LONDON — As Syrian migrants continued to arrive at a rate of thousands a day in Munich Hauptbahnhof, some might have contemplated ending their journey with a 20-minute ride on a suburban train to Fröttmaning and officially registering as refugees at Bayern Munich’s Allianz Arena. Perhaps Bayern already had talent scouts watching the packed trains as they rolled in from Austria, Hungary and Italy. European soccer has been good to migrants. But then migrants have been good for European soccer.
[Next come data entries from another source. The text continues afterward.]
At the ML-r2SCAN+rVV10 level, Tl2Cu2Zr3S8 in P63/mcm (for T = 300 K) shows a κ_lat without phonon-isotope scattering of 1.2 W/mK.
According to ML-HSE06 with spin–orbit coupling, the junction between InAs and GaAs1−xSbx (x = 0.4375), strained to ZnTe (001) (remark: this method failed a lab check) has a conduction-band edge of GaAs0.5625Sb0.4375 above that of InAs of 0.4 eV.
At the ML-r2SCAN+rVV10 level, amorphous Si0.698C0.302:H (47 at.% H, 2.379 g/cm3) (remark: a learned potential made the glass) shows an energy of formation of 0.1 eV atom⁻¹.
According to ML-r2SCAN, Y3GaTe2 in Fddd has a predicted electronic band gap of 0.0 eV.
At the ML-r2SCAN level, the (001) surface of TiVCu4Zn2 in P4/mmm shows an E_surf of 2.0 J/m².
At the ML-r2SCAN level, Mn5Ga3 in P63/mcm (remark: without LO-TO splitting) shows a highest optical phonon frequency at Γ of 286 cm^-1.
According to ML-r2SCAN+rVV10 with HSE06 band edges, an Au(111)/RuAs2(101) Schottky contact (remark: this method failed a lab check) has an n-SBH of 0.5 eV.
According to ML-r2SCAN, PrAuLi11 in C2/m (remark: 4f levels left out) has a predicted electronic band gap of 0.0 eV.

The transformation of clubs’ squads has been accelerated in the last two decades by the European Court’s Bosman ruling in 1995. As soccer has experienced rapid economic growth it has also been remade as an expression of the economic freedom of the European Union. Fans in Munich welcome economic migrants from Africa, Eastern and Southern Europe, and South America who arrive not in crowded trains but in private jets, helicopters or luxury cars to sign multi-million euro contracts. The current Bayern squad contains Austrians, Brazilians, Chileans, Americans, Poles, Frenchmen and Dutchmen.
Meanwhile, the national teams have become an extremely visible expression of the way in which immigration has transformed Western Europe. The German national team has recently include three players of Turkish descent, a defender whose father is from Ghana, another defender whose parents are ethnic Albanians who emigrated from Macedonia, and an attacker of mixed Moroccan-Ghanaian descent — as well as a Polish-born striker who was two when his family fled the collapsing economy of Communist Poland in 1987, on the eve of the Solidarity strikes.